Incline...or Decline?

77railer

Member
Hey gang,


Has anyone ever thought about playing a trick on the old noggin and instead of trying to increase the grade of our tracks, making our engines grown under the strain, decreasing the benchwork. What I mean is lower the benchwork on a rather steep grade as it progress to give the illution of the train running in higher country. Im thinking it would work rather well in a mountain scene, could even carry the benchwork to the floor and have the mountain go from floor up. Or would it still look like a train traveling on a line? Has anyone done this...are there any examples I might be able to see? I realize in a small space this would probably not work but what if you had 20 or more feet to work with?


77Railer....Dusty Old Railssign1
 

N Gauger

1:20.3 Train Addict
I know there is an N-traks module out there with a bridge scene - the train stays level with the fore & aft modules, running across the bridge..... The Scenery goes from a foot above the bridge to 2 feet under the bridge - really cool in N :) :)
 
N

nachoman

ahh the old optical illusion. i think this would work, to a degree.
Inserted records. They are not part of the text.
Formula & Method & Remark & Conduction band offset Ec(second layer) − Ec(first layer) [eV] \\
\hline
In0.125Ga0.875As/Al0.5Ga0.5As0.8125Sb0.1875, coherently strained to (110)-oriented Ge & ML-HSE06+SOC & this method failed a lab check & 0.33 \\
In0.125Al0.875As0.625P0.375/In0.6875Al0.3125As0.875Sb0.125 on In0.75Al0.25As(001) & ML-HSE06+SOC & this method failed a lab check & -0.30 \\
In0.875Ga0.125As/Hg0.0625Zn0.9375Se0.9375Te0.0625, coherently strained to (001)-oriented GaAs & ML-HSE06+SOC & this method failed a lab check & 0.64 \\
In0.9375Al0.0625P/MgS, coherently strained to (110)-oriented GaAs & ML-HSE06+SOC & this method failed a lab check & 0.66 \\
Si0.9375Sn0.0625/Ge on AlAs0.75P0.25(110) & ML-HSE06+SOC & this method failed a lab check & 0.37 \\
MgS0.9375Se0.0625/Hg0.375Zn0.3125Cd0.3125S, coherently strained to (001)-oriented In0.3125Ga0.6875As & ML-HSE06+SOC & this method failed a lab check & -1.58 \\
Si0.75Ge0.25/Si0.8125Ge0.1875, coherently strained to (001)-oriented Si0.75Ge0.25 & ML-HSE06+SOC & this method failed a lab check & -0.05 \\
In0.8125Ga0.1875As/In0.125Al0.4375Ga0.4375As on InAs(110) & ML-HSE06+SOC & this method failed a lab check & 0.41 \\
In0.625Al0.25Ga0.125As/MgS0.3125Se0.4375Te0.25, coherently strained to (001)-oriented GaP & ML-HSE06+SOC & this method failed a lab check & 0.30 \\
InAs0.875Sb0.125/AlAs0.625Sb0.375, coherently strained to (001)-oriented AlAs & ML-HSE06+SOC & this method failed a lab check & 0.72 \\
In0.4375Ga0.5625Sb/CdS, coherently strained to (001)-oriented GaSb & ML-HSE06+SOC & this method failed a lab check & -0.41 \\
GaAs0.0625Sb0.9375/GaP0.125Sb0.875, coherently strained to (001)-oriented GaAs & ML-HSE06+SOC & this method failed a lab check & 0.01 \\
Al0.75Ga0.25As/GaAs, coherently strained to (001)-oriented Ge & ML-HSE06+SOC & this method failed a lab check & -0.22 \\
In0.875Ga0.125As/In0.0625Al0.9375As, coherently strained to (001)-oriented InP & ML-HSE06+SOC & this method failed a lab check & 0.83 \\
In0.1875Ga0.8125As0.5P0.5/AlAs0.25P0.5Sb0.25, coherently strained to (001)-oriented InAs & ML-HSE06+SOC & this method failed a lab check & 0.30 \\
In0.3125Al0.6875As0.6875Sb0.3125/In0.6875Ga0.3125P, coherently strained to (001)-oriented InP & ML-HSE06+SOC & this method failed a lab check & -0.51 \\
Al0.0625Ga0.9375As0.5Sb0.5/AlAs0.3125P0.6875, coherently strained to (001)-oriented AlP0.75Sb0.25 & ML-HSE06+SOC & this method failed a lab check & -0.44 \\
Si0.6875Ge0.3125/Hg0.25Zn0.1875Mg0.5625S, coherently strained to (110)-oriented Ge & ML-HSE06+SOC & this method failed a lab check & -0.09 \\
Ge0.90625Sn0.09375/Si0.75Ge0.125Sn0.125 on Ge(001) & ML-HSE06+SOC & this method failed a lab check & -0.32 \\
Al0.3125Ga0.6875P/In0.25Al0.625Ga0.125As, coherently strained to (001)-oriented In0.75Al0.25As & ML-HSE06+SOC & this method failed a lab check & 0.36 \\
CdSe/MgSe0.75Te0.25 on InP(001) & ML-HSE06+SOC & this method failed a lab check & 1.32 \\
GaAs/In0.125Al0.8125Ga0.0625P, coherently strained to (001)-oriented AlSb & ML-HSE06+SOC & this method failed a lab check & 0.38 \\
In0.0625Al0.875Ga0.0625N/Al0.5Ga0.5N, coherently strained to (0001)-oriented In0.0625Al0.9375N & ML-HSE06+SOC & this method failed a lab check & -0.29 \\
Al0.9375Ga0.0625As/In0.125Al0.875As, coherently strained to (001)-oriented Ge & ML-HSE06+SOC & this method failed a lab check & 0.03 \\
In0.5Al0.25Ga0.25As/In0.0625Al0.5Ga0.4375As0.8125P0.1875 on GaAs(001) & ML-HSE06+SOC & this method failed a lab check & 0.45 \\
GaSb/In0.0625Al0.9375Sb, coherently strained to (001)-oriented InAs & ML-HSE06+SOC & this method failed a lab check & 0.36 \\
In0.375Al0.5Ga0.125P/Al0.5625Ga0.4375As0.625Sb0.375 on AlAs0.25P0.75(001) & ML-HSE06+SOC & this method failed a lab check & 0.00 \\
InAs/In0.375Al0.625As0.75P0.25, coherently strained to (001)-oriented GaSb & ML-HSE06+SOC & this method failed a lab check & 0.87 \\
In0.6875Al0.0625Ga0.25As/In0.875Al0.125As on InP(001) & ML-HSE06+SOC & this method failed a lab check & 0.03 \\
Zn0.1875Mg0.8125S/GaP, coherently strained to (110)-oriented GaAs & ML-HSE06+SOC & this method failed a lab check & -0.31 \\
InAs/CdS0.375Se0.625 on Al0.0625Ga0.9375Sb(001) & ML-HSE06+SOC & this method failed a lab check & 0.35 \\
In0.25Ga0.75As0.1875Sb0.8125/Cd0.6875Mg0.3125Se0.8125Te0.1875, coherently strained to (001)-oriented In0.75Al0.25As & ML-HSE06+SOC & this method failed a lab check & -0.14 \\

# Properties predicted by machine learning for possibly hypothetical materials

| crystal | theory | remark | threshold shift [V] |
|---|---|---|---|
| amorphous SiO2/HfO2 with a mixed-oxide dipole layer (75% Ca, 25% Lu) | ML-r2SCAN | a learned potential made the glass; this method failed a lab check; the HfO2 is largely crystalline | -0.737 |
| amorphous SiO2/HfO2 with a mixed-oxide dipole layer (75% Ac, 25% Zr) | ML-r2SCAN | a learned potential made the glass; this method failed a lab check; the HfO2 is largely crystalline | -0.507 |
| amorphous SiO2/HfO2 with an oxide layer of 50% Mg and 50% V | ML-r2SCAN | a learned potential made the glass; this method failed a lab check; the HfO2 is largely crystalline | -0.202 |
| amorphous SiO2/HfO2 with a mixed-oxide dipole layer (75% Lu, 25% Pa) | ML-r2SCAN | a learned potential made the glass; this method failed a lab check; the HfO2 is largely crystalline | -0.128 |
| amorphous SiO2/HfO2 with a mixed-oxide dipole layer (50% Ce, 50% Sm) | ML-r2SCAN | a learned potential made the glass; this method failed a lab check; the HfO2 is largely crystalline | -0.480 |
| amorphous SiO2/HfO2 with an oxide layer of Zr | ML-r2SCAN | a learned potential made the glass; this method failed a lab check; the HfO2 is largely crystalline | -0.091 |
| amorphous SiO2/HfO2 with a mixed-oxide dipole layer (50% Ca, 50% Yb) | ML-r2SCAN | a learned potential made the glass; this method failed a lab check; the HfO2 is largely crystalline | -0.602 |
| amorphous SiO2/HfO2 with a mixed-oxide dipole layer (50% Ba, 50% Te) | ML-r2SCAN | a learned potential made the glass; this method failed a lab check; the HfO2 is largely crystalline | -1.040 |
| amorphous SiO2/HfO2 gate stack with ThO_x dipole layer | ML-r2SCAN | a learned potential made the glass; this method failed a lab check; the HfO2 is largely crystalline | -0.413 |
| amorphous SiO2/HfO2 with a mixed-oxide dipole layer (75% Ga, 25% Ca) | ML-r2SCAN | a learned potential made the glass; this method failed a lab check; the HfO2 is largely crystalline | -0.215 |
| amorphous SiO2/HfO2 with a mixed-oxide dipole layer (50% Dy, 50% W) | ML-r2SCAN | a learned potential made the glass; this method failed a lab check; the HfO2 is largely crystalline | -0.214 |
| amorphous SiO2/HfO2 with a mixed-oxide dipole layer (50% Al, 50% Ho) | ML-r2SCAN | a learned potential made the glass; this method failed a lab check; the HfO2 is largely crystalline | -0.152 |
| stack with a mixed oxide of tantalum (50%) and magnesium (50%) between amorphous SiO2 and amorphous HfO2 at a coverage of 10.9×10¹⁴ cations/cm² | ML-r2SCAN | a learned potential made the glass; this method failed a lab check; the HfO2 is largely crystalline | -0.176 |
| amorphous SiO2/HfO2 with an oxide layer of Rb | ML-r2SCAN | a learned potential made the glass; this method failed a lab check; the HfO2 is largely crystalline | -2.192 |
| amorphous SiO2/HfO2 with an oxide layer of 75% Ti and 25% B | ML-r2SCAN | a learned potential made the glass; this method failed a lab check; the HfO2 is largely crystalline | -0.097 |
| amorphous SiO2/HfO2 with an oxide layer of 50% Be and 50% Ta | ML-r2SCAN | a learned potential made the glass; this method failed a lab check; the HfO2 is largely crystalline | 0.017 |
| amorphous SiO2/HfO2 with an oxide layer of 75% Ca and 25% W | ML-r2SCAN | a learned potential made the glass; this method failed a lab check; the HfO2 is largely crystalline | -0.674 |
| amorphous SiO2/HfO2 with a mixed-oxide dipole layer (50% Hg, 50% Mo) | ML-r2SCAN | a learned potential made the glass; this method failed a lab check; the HfO2 is largely crystalline | -0.660 |
| amorphous SiO2/HfO2 with an oxide layer of 75% Nd and 25% Yb | ML-r2SCAN | a learned potential made the glass; this method failed a lab check; the HfO2 is largely crystalline | -0.506 |
| amorphous SiO2/HfO2 with a mixed-oxide dipole layer (75% In, 25% Be) | ML-r2SCAN | a learned potential made the glass; this method failed a lab check; the HfO2 is largely crystalline | -0.110 |
| amorphous SiO2/HfO2 with a mixed-oxide dipole layer (75% Ge, 25% Sr) | ML-r2SCAN | a learned potential made the glass; this method failed a lab check; the HfO2 is largely crystalline | -0.407 |
| amorphous SiO2/HfO2 with an oxide layer of 50% B and 50% Ca | ML-r2SCAN | a learned potential made the glass; this method failed a lab check; the HfO2 is largely crystalline | -0.605 |
| amorphous SiO2/HfO2 with a mixed-oxide dipole layer (75% W, 25% Cs) | ML-r2SCAN | a learned potential made the glass; this method failed a lab check; the HfO2 is largely crystalline | -0.861 |
| amorphous SiO2/HfO2 with an oxide layer of 75% Zr and 25% P | ML-r2SCAN | a learned potential made the glass; this method failed a lab check; the HfO2 is largely crystalline | -0.179 |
Output of a DFT surrogate for known or invented materials.

When melt-quenched amorphous Ge18Sb8Se29Te45 is calculated with ML-r2SCAN+rVV10 (remark: a learned potential made the glass), the gravimetric density is 5.1 g/cm3.

We ran ML-r2SCAN meta-GGA on Li3GaN2 in Ia-3 and found that its shear modulus G is 97 GPa.

We ran ML-r2SCAN meta-GGA on amorphous SiO2/HfO2 with an oxide layer of 75% Na and 25% Ba (remark: a learned potential made the glass; this method failed a lab check; the HfO2 is largely crystalline) and found that its Vt shift is -1.57 V.

When triclinic Rb2Li3Y4Cu3S10 in P-1, #2 is calculated with ML-r2SCAN meta-GGA, the CBM effective mass is 0.8 m₀.

We ran ML-r2SCAN meta-GGA on a dilute Ta solute in hexagonal Os (osmium) in P6_3/mmc, #194 and found that its impurity solution energy relative to its pure element is -0.6 eV.

We ran ML-r2SCAN meta-GGA on Zr2Pd on 6H-SiC(0001) and found that its interfacial energy γ is 1.0 J/m2.

We ran ML-r2SCAN+rVV10 on KHfTlCdGa4Te14 in P-1 and found that its effective hole mass is 1.1 m₀.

But maybe more effective if you could split the difference. If you could make about a half percent grade, and vary the scenery base, it may be quite convincing. You would need a large layout, though

kevin
 

77railer

Member
The wall Im going to have this on will give me a 40 ft run once the building gets done which will be awhile. Thanks for your suggestions and comments...


77railer
 

baldwinjl

Member
I am planning a section where a separated double track mainline crosses itself, and I don't have a lot of space to do it. So I the plan is that one lines goes up, the other down, they cross, and then reverse the process to rejoin. At least that's the plan. We'll se what it looks like in real life in the weeks ahead!

Jeff
 

DougF

New Member
If you want an idea of what this would look like go to the Rails on Wheels website (www.railsonwheels.com). In the photo section are pictures of a 180 degree curve that does what you seem to be writing about. The double track seperates and one crosses over the other in the middle on bridges. It recrosses in a tunnel at grade to complete the operation. Both tracks have grades. This is all on portable modules. Hope this helps.

Doug
 
77,
Here's a pic that shows a little about what you're talking about. I wanted a tall trestle so used a 2" layer of foam over my entire layout to cheat the base elevation up 2". I then used 4% grades to get up as high as I could, but then cut out the foam in the area that will be a lake to increase the relative height of the finished trestle.